The Steinbergs were unsophisticated, moderate-income investors, while Efron, Mrs. Steinberg's brother, was successful in financial matters. Mrs. Steinberg assigned control over the inheritance she received from her father to her brother, Efron. The Steinbergs resided in Illinois, while Efron resided in Hammond, Indiana, where his father had resided prior to his death. Mrs. Steinberg testified that the moneys that she inherited from her father remained in Hammond, Indiana, because she entrusted those funds to her brother, Efron, so that he could invest them for the Steinbergs' retirements.
Mrs. Steinberg simply transferred the management of her inheritance entirely to her brother. So far as we can tell from this record, she had no reason to doubt that her brother would try to do well for her. She was aware that he was sophisticated and successful in financial matters. Neither she nor her husband had any significant knowledge of investments or financial matters.
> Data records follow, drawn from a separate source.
{"formula": "CaAlSiH", "sg": "P3m1", "xc": "GLLB-SC", "average electron effective mass [m_0]": 0.29}
{"formula": "AlB2-type NbB2", "sg": "P6/mmm", "case": "under an applied pressure of 2 GPa", "xc": "GGA-PBE", "mean atomic volume [Å³/atom]": 9.2}
{"formula": "B2 PdCu", "sg": "Pm-3m", "case": "(001) in-plane biaxial strain of -1.2%", "xc": "GGA-PBE", "mean carrier speed at the Fermi energy [10⁵ m/s]": 3.697, "isotropically averaged Drude plasma energy [eV]": 5.686, "bare in-plane plasma frequency ωp,ab [eV]": 5.723, "c-axis Drude plasma frequency [eV]": 5.612, "directionally averaged resistivity–mean free path product [10⁻¹⁶ Ω m²]": 9.568, "resistivity–mean free path product in the basal plane [10⁻¹⁶ Ω m²]": 9.545}
{"formula": "HfSiC2", "sg": "R3m", "case": "-0.5% biaxial strain in the (0001) plane", "xc": "MACE-MPA-0 (machine-learned potential)", "total energy per atom referenced to zero strain [meV per atom]": 0.514, "mean in-plane stress (negative in compression) [GPa]": -1.242}
{"formula": "CaPt5", "sg": "P6/mmm", "xc": "GGA-PBE", "density of states within about 0.2 eV of the Fermi energy [states/eV per atom]": 0.616}
{"formula": "ZnHgSeTe", "sg": "R3m", "xc": "GGA-PBEsol", "ρ [g/cm^3]": 6.920, "mean nearest-neighbour (NN) spacing [Å]": 2.593, "unit-cell parameter a [Å]": 4.291, "lattice parameter c [Å]": 21.34, "average distance from the Zn site to its 4 nearest neighbors [Å]": 2.576}
{"formula": "antiperovskite Sc3AlC", "sg": "Pm-3m", "xc": "GGA-PBEsol", "mean atomic volume [Å³/atom]": 17.8}
{"formula": "face-centered cubic Pd", "case": "uniaxial [001] strain of +2.4%, laterally clamped", "xc": "r²SCAN", "phonon-limited basal-plane resistivity at 300 K [μΩ·cm]": 10.90, "c-axis ρe-ph at 300 K [μΩ·cm]": 10.69, "total EPC strength λ": 0.429, "electron mean free path at 300 K [nm]": 7.101, "expt.": "unstrained Pd (fcc, Fm-3m): resistivity 10.5 μΩ cm (295 K), resistivity 10.8 μΩ cm (273 K)"}
{"formula": "ScInYN3", "sg": "P3m1", "xc": "GGA-PBE", "mean atomic volume [Å³/atom]": 13.1}
{"formula": "rutile GeO2", "sg": "P42/mnm", "case": "at 12 GPa", "xc": "GGA-PBEsol", "unit-cell parameter a [Å]": 4.341, "lattice parameter c [Å]": 2.863, "ρ [g/cm^3]": 6.440, "mean nearest-neighbour (NN) spacing [Å]": 1.867, "minimum first-shell distance around O [Å]": 1.867, "maximum distance from O to its first-shell neighbors [Å]": 1.871, "expt.": "GeO2 (P42/mnm) at ambient pressure: a = 4.395, c = 2.86 Å (X-ray diffraction); GeO2 (tetragonal, P42/mnm) at ambient pressure: density 6.239 g/cm³ (298 K)"}
{"formula": "PtS", "sg": "P42/mmc", "xc": "GGA-PBE", "remark": "doubtful: it includes the strain energy of another functional's geometry", "heat of formation [eV per atom]": -0.42, "expt.": "formation enthalpy -81.6 kJ/mol (cooperite)"}
{"formula": "Sr2CaN2", "sg": "I4/mmm", "xc": "PW91", "density of states within about 0.2 eV of the Fermi energy [states/eV per atom]": 0.638}
{"formula": "α-LiAlO2", "sg": "R-3m", "xc": "GW (G0W0 from PBE)", "computed band-gap energy [eV]": 9.25}
{"formula": "PbTiO3", "sg": "P4mm", "case": "+0.75% biaxial strain in the (001) plane", "xc": "r2SCAN0", "computed lowest direct band-gap energy E_dir [eV]": 4.388}
{"formula": "Ni3Pd", "sg": "P63/mmc", "xc": "GGA-PBEsol", "magnetic moment [μB/atom]": 0.59, "expt.": "Ni0.75Pd0.25 (alloy, Fm-3m): saturation moment per atom 0.59 μB"}
{"formula": "YSe", "sg": "Fm-3m", "case": "same cell size and shape as YS", "xc": "GGA-PBEsol", "remark": "without LO-TO splitting", "highest-frequency Γ mode without LO–TO splitting [cm^-1]": 266}
{"formula": "Cu2PdH2", "sg": "I4/mmm", "xc": "PET-MAD-S 1.6 (machine-learned potential)", "mean atomic volume [Å³/atom]": 8.7}
{"formula": "K3Sb", "sg": "P63/mmc", "xc": "DFT-LDA", "mean atomic volume [Å³/atom]": 38.9, "expt.": "volume 42.02 Å³/atom (diffraction)"}
{"formula": "Li3In2", "sg": "R-3m", "xc": "r²SCAN", "density of states within about 0.2 eV of the Fermi energy [states/eV per atom]": 0.202}
{"formula": "zinc-blende CdTe", "sg": "F-43m", "case": "-1% uniaxial strain along [111]", "xc": "Stillinger-Weber (force field)", "total energy per atom referenced to zero strain [meV per atom]": 0.474, "applied uniaxial stress (σ > 0 for tension) [GPa]": -0.438}
{"formula": "zinc-blende ZnSe", "sg": "F-43m", "case": "+2.25% equibiaxial strain in (001), other strain components zero", "xc": "GGA-PBE", "hole effective mass (harmonic mean over directions) [m_0]": 0.218, "total energy per atom referenced to zero strain [meV per atom]": 8.935, "mean in-plane stress (negative in compression) [GPa]": 2.547, "expt.": "unstrained ZnSe (zincblende, F-43m): hole mass 0.6 m_e"}
{"formula": "Ti", "sg": "P6/mmm", "case": "+0.5% axial strain in the [1-100] direction", "xc": "GGA-PBEsol", "mean transverse strain ε_trans [%]": -0.130}
{"formula": "t-ZrO2", "case": "+2% axial strain in the [110] direction", "xc": "mBJ", "remark": "doubtful", "hole effective mass (harmonic mean over directions) [m_0]": 1.583}
{"formula": "WMoCSi", "sg": "Pmm2", "xc": "GGA-PBEsol", "density of states within about 0.2 eV of the Fermi energy [states/eV per atom]": 0.461, "mean carrier speed at the Fermi energy [10⁵ m/s]": 3.984, "VRH shear modulus G [GPa]": 111.8, "Hill Young's modulus EH [GPa]": 294.1, "isotropically averaged Drude plasma energy [eV]": 4.336, "directionally averaged resistivity–mean free path product [10⁻¹⁶ Ω m²]": 12.67}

Because of the Steinbergs' lack of knowledge concerning financial matters and Efron's sophistication in such matters, and because of the brother-sister relationship between Efron and Mrs. Steinberg, we find that it was reasonable for Mrs. Steinberg to entrust her inheritance to Efron and to rely upon him to invest those funds. We note, again, that because respondent first raised the issue of negligence in her answer, respondent bore the burden of proof on this issue. On this record, not only has respondent failed to satisfy that burden of proof, but petitioners Steinberg have presented credible testimony and other evidence demonstrating that they exercised due care under the circumstances.
We hold, upon the particular facts of these cases and upon consideration of the entire records, that the Zidanichs are not liable for the negligence additions to tax under the provisions of section 6653(a) for 1978 and section 6653(a)(1) and (2) for 1981, and the Steinbergs are not liable for the negligence addition to tax under the provisions of section 6653(a) for 1978.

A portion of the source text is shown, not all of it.